Putin isn't driven by those racial motives, he said, adding the Russian leader's end game appears to be to try and reintroduce his country as a genuine player in global politics.
Sahadeo said annexing Crimea both drew the world's attention while boosting Putin's image at home. But Sahadeo predicts that Putin will shy away from pushing his powerplay much further.
He's reminded Ukraine of its strong cultural and economic ties to Russia, flexed his muscle before his Global counterparts and boosted his already sky-high popularity at home, Sahadeo said, adding he must now reconcile his approval rating in Russia with the wrath of Western leaders.
"He wants to be relevant, he wants to be important, he wants to make sure that any pan-European decisions include him, but I think he's not willing to risk much more in terms of sanctions than what he has now," Sahadeo said.
Aurel Braun, a Toronto-based scholar who's currently a visiting professor of government at Harvard University, agreed Putin's actions have different motives and repercussions from Hitler's. The Russian President's conduct is more reminiscent of another fascist leader, Braun said, adding both he and former Italian Prime Minister Benito Mussolini seized foreign territory in an effort to cut a more impressive figure on the world stage.
The recent turmoil in Ukraine hearkens back in some ways to Mussolini's 1935 invasion of Ethiopia, which saw him expand Italy's colonial presence in Africa.
"Here in Mr. Putin we have a bombastic leader who blusters and struts on the world stage, who engages in feats of strength and mythology within Russia itself, and is leading a country that is not nearly as powerful as he portrays it to be," Braun said.
The Ukrainian and Ethiopian clashes have parallels beyond motive, Braun said.
While the Italo-Ethiopian war exposed the weakness of the League of Nations, Braun contends the conflict in Ukraine has had a similar effect on the United Nations, the League's successor as a global peace broker.
But Braun cautions against dwelling on historical parallels, either real or perceived.
Western comparisons between Putin and Hitler will make prime fodder for Russia's propaganda mill, he said. International media have widely reported that Nazi imagery already figures prominently in Russia's messaging around Ukraine, as it compares dissenting voices to fascist sympathizers and likens refugee centres to concentration camps.
Worse, Braun says, is the fact that comparisons to the Third Reich distract global attention from more pressing concerns.
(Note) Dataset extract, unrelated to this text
With r2SCAN+rVV10, we obtain for Lu-Ta co-doped Pbcn HfO₂ (3.12 cat.% Lu, 3.12 cat.% Ta) (stress-free, Hf₃₀LuTaO₆₄ SQS supercell, one configuration) an O effective coordination number of 2.9 and an average bond length of O of 2.079 angstrom. Calculations on Al-doped, O-deficient Pca2_1 Hf₀.₅Zr₀.₅O₂ with Al on 6.25% of cation sites and O vacancies on 1.56% (charge-compensating) plus 3.12% (uncompensated) of the O sites (stress-free, Hf₁₅Zr₁₅Al₂O₆₁ SQS supercell, one configuration) with r2SCAN+rVV10 yield an O effective coordination number of 3.3 and an average bond length of O of 2.113 angstrom. With r2SCAN+rVV10, we obtain for aluminum-doped Hf₀.₅Zr₀.₅O₂ in the polar Pca2_1 phase, Al on 6.25% of cation sites with compensating V_O on 1.56% of O sites ((111) layer biaxially strained by 0%, one Hf₁₅Zr₁₅Al₂O₆₃ quasirandom cell, no configurational averaging) an O effective coordination number of 3.3 and an average bond length of O of 2.113 angstrom. With r2SCAN+rVV10, we obtain for Hf₀.₅Zr₀.₅O₂, tetragonal, S.G. P42/nmc, 6.25% of cation sites occupied by Ti (polar-phase (111) in-plane lattice, ε∥ = +3%, this phase in its lowest-energy epitaxial orientation, single quasirandom Hf₁₅Zr₁₅Ti₂O₆₄ supercell) (remark: the tetragonal cell is distorted, and is tetragonal only on average) an O effective coordination number of 3.1 and an average bond length of O of 2.115 angstrom. With r2SCAN+rVV10, we obtain for rock salt AlN with Ca on 8.33% of the cation sites and O on 8.33% of the anion sites (stress-free, one quasi-random Al44Ca4N44O4 cell) an O effective coordination number of 4.7 and an average bond length of O of 2.034 angstrom. With r2SCAN+rVV10, we obtain for Ga-doped m-Hf₀.₅Zr₀.₅O₂ (P21/c), 6.25 cat% Ga, with 1.56% compensating O vacancies (polar-phase (001) in-plane lattice, ε∥ = +1%, this phase in its lowest-energy epitaxial orientation, single quasirandom Hf₁₅Zr₁₅Ga₂O₆₃ supercell) an O effective coordination number of 3.4 and an average bond length of O of 2.113 angstrom. Calculations on scandium-doped Hf₀.₅Zr₀.₅O₂ in the polar Pca2_1 phase, Sc on 6.25% of cation sites with compensating V_O on 1.56% of O sites (polar-phase (001) in-plane lattice, ε∥ = 0%, this phase in its lowest-energy epitaxial orientation, single quasirandom Hf₁₅Zr₁₅Sc₂O₆₃ supercell) with r2SCAN+rVV10 yield an O effective coordination number of 3.4 and an average bond length of O of 2.134 angstrom. Calculations on tetragonal (P42/nmc) Hf₀.₅Zr₀.₅O₂:Ca with Ca at a cation-site fraction of 3.12% and compensating V_O at an O-site fraction of 1.56% (polar-phase (001) in-plane lattice, ε∥ = 0%, this phase in its lowest-energy epitaxial orientation, single quasirandom Zr₁₆Hf₁₅CaO₆₃ supercell) with r2SCAN+rVV10 yield an O effective coordination number of 3.2 and an average bond length of O of 2.142 angstrom. With r2SCAN+rVV10, we obtain for Ce-doped polar orthorhombic Hf₀.₅Zr₀.₅O₂ (Pca2₁) with Ce on 6.25% of cation sites ((111) layer biaxially strained by -3%, one Hf₁₅Zr₁₅Ce₂O₆₄ quasirandom cell, no configurational averaging) an O effective coordination number of 3.4 and an average bond length of O of 2.123 angstrom. Calculations on antipolar orthorhombic (Pbca) Hf0.5Zr0.5O2 with Ge on 6.25% of the cation sites (clamped to the polar phase's (111) plane at +1% biaxial strain, in its own lowest orientation, one quasi-random Hf15Zr15Ge2O64 cell) with r2SCAN+rVV10 yield an O effective coordination number of 3.3 and an average bond length of O of 2.128 angstrom. Calculations on wurtzite-structure Zn₀.₆₇Mg₀.₃₃O with 4.17% cation-site occupancy by aluminum and 2.08% charge-compensating metal-site vacancies (stress-free, Zn₂₉Mg₁₆Al₂O₄₈ SQS supercell, one configuration) with r2SCAN+rVV10 yield an O effective coordination number of 3.9 and an average bond length of O of 1.953 angstrom. With r2SCAN+rVV10, we obtain for yttrium- and germanium-doped Pca2_1 HfO₂ with the two dopants on 12.5% and 6.25% of the cation sites respectively and 3.12% of the O sites vacant for charge compensation (stress-free, Hf₂₆Y₄Ge₂O₆₂ SQS supercell, one configuration) an O effective coordination number of 3.1 and an average bond length of O of 2.099 angstrom. With r2SCAN+rVV10, we obtain for polar orthorhombic (Pca21) ZrO₂ with La on 6.25% of the cation sites and Nb on 6.25% of the cation sites (stress-free, Zr₂₈La₂Nb₂O₆₄ SQS supercell, one configuration) an O effective coordination number of 3.3 and an average bond length of O of 2.143 angstrom. Calculations on tetragonal (P42/nmc) Hf0.5Zr0.5O2 with W on 6.25% of the cation sites and compensating vacancies on 3.12% of the cation sites (stress-free, one quasi-random Zr15Hf14W2O64 cell) with r2SCAN+rVV10 (remark: the tetragonal cell is distorted, and is tetragonal only on average) yield an O effective coordination number of 3.0 and an average bond length of O of 2.103 angstrom. With r2SCAN+rVV10, we obtain for gadolinium-doped Hf₀.₅Zr₀.₅O₂ in the polar Pca2_1 phase, Gd on 6.25% of cation sites with compensating V_O on 1.56% of O sites ((111) layer biaxially strained by -2%, one Hf₁₅Zr₁₅Gd₂O₆₃ quasirandom cell, no configurational averaging) an O effective coordination number of 3.4 and an average bond length of O of 2.127 angstrom. With r2SCAN+rVV10, we obtain for antipolar orthorhombic (Pbca) ZrO2 with La on 3.12% of the cation sites and Nb on 3.12% of the cation sites (stress-free, one quasi-random Zr30LaNbO64 cell) an O effective coordination number of 3.4 and an average bond length of O of 2.147 angstrom. Calculations on non-polar orthorhombic (Pbcn) HfO2 with Al on 3.12% of the cation sites and Ta on 3.12% of the cation sites (stress-free, one quasi-random Hf30AlTaO64 cell) with r2SCAN+rVV10 yield an O effective coordination number of 2.9 and an average bond length of O of 2.071 angstrom. Calculations on polar orthorhombic (Pca21) ZrO₂ with La on 6.25% of the cation sites and Nb on 6.25% of the cation sites ((001) layer biaxially strained by +2%, one Zr₂₈La₂Nb₂O₆₄ quasirandom cell, no configurational averaging) with r2SCAN+rVV10 yield an O effective coordination number of 3.2 and an average bond length of O of 2.148 angstrom. Calculations on tetragonal (P42/nmc) Hf₀.₅Zr₀.₅O₂:Y with Y at a cation-site fraction of 6.25% and compensating V_O at an O-site fraction of 1.56% (polar-phase (001) in-plane lattice, ε∥ = -3%, this phase in its lowest-energy epitaxial orientation, single quasirandom Hf₁₅Zr₁₅Y₂O₆₃ supercell) with r2SCAN+rVV10 yield an O effective coordination number of 3.4 and an average bond length of O of 2.140 angstrom. Calculations on w-Zn₀.₆₇Mg₀.₃₃O with Na at 4.17% of the metal sites and charge-balancing vacancies at 2.08% of the O sites (stress-free, Zn₃₀Mg₁₆Na₂O₄₇ SQS supercell, one configuration) with r2SCAN+rVV10 yield an O effective coordination number of 3.9 and an average bond length of O of 1.968 angstrom. With r2SCAN+rVV10, we obtain for polar orthorhombic (Pca21) Hf0.5Zr0.5O2 with Sr on 3.12% of the cation sites and compensating vacancies on 1.56% of the O sites ((111) film at +1% biaxial strain, one quasi-random Zr16Hf15SrO63 cell) an O effective coordination number of 3.3 and an average bond length of O of 2.142 angstrom. Calculations on polar orthorhombic (Pca21) Hf0.5Zr0.5O2 with Si on 3.12% of the cation sites and uncompensated vacancies on 1.56% of the O sites (stress-free, one quasi-random Zr16Hf15SiO63 cell) with r2SCAN+rVV10 yield an O effective coordination number of 3.3 and an average bond length of O of 2.124 angstrom. With r2SCAN+rVV10, we obtain for Hf₀.₅Zr₀.₅O₂, tetragonal, S.G. P42/nmc, 6.25% of cation sites occupied by Si (polar-phase (111) in-plane lattice, ε∥ = +1%, this phase in its lowest-energy epitaxial orientation, single quasirandom Hf₁₅Zr₁₅Si₂O₆₄ supercell) (remark: the tetragonal cell is distorted, and is tetragonal only on average) an O effective coordination number of 3.0 and an average bond length of O of 2.067 angstrom. With r2SCAN+rVV10, we obtain for antipolar Pbca-HfO₂ with 6.25% of the host cations replaced by yttrium and 6.25% by tantalum (stress-free, Hf₂₈Y₂Ta₂O₆₄ SQS supercell, one configuration) an O effective coordination number of 3.4 and an average bond length of O of 2.130 angstrom.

Besides raising questions about the UN, he says the crisis in Ukraine has also opened discussions about the international laws that Russia has violated. Putin's invasion has also sent a discouraging message about the perceived powerlesssness of countries that do not have nuclear weapons, he says, adding armed nations may see the Ukrainian plight as a reason to maintain their stockpiles.
"I find it very disheartening that when we should be focusing on those three things, international law, in United Nations and nuclear proliferation, we get diverted by well-meaning people like Prince Charles and sadly cynical politicians like Hillary Clinton, who knows better," Braun said. "We're playing into the hands of Russian propagandists."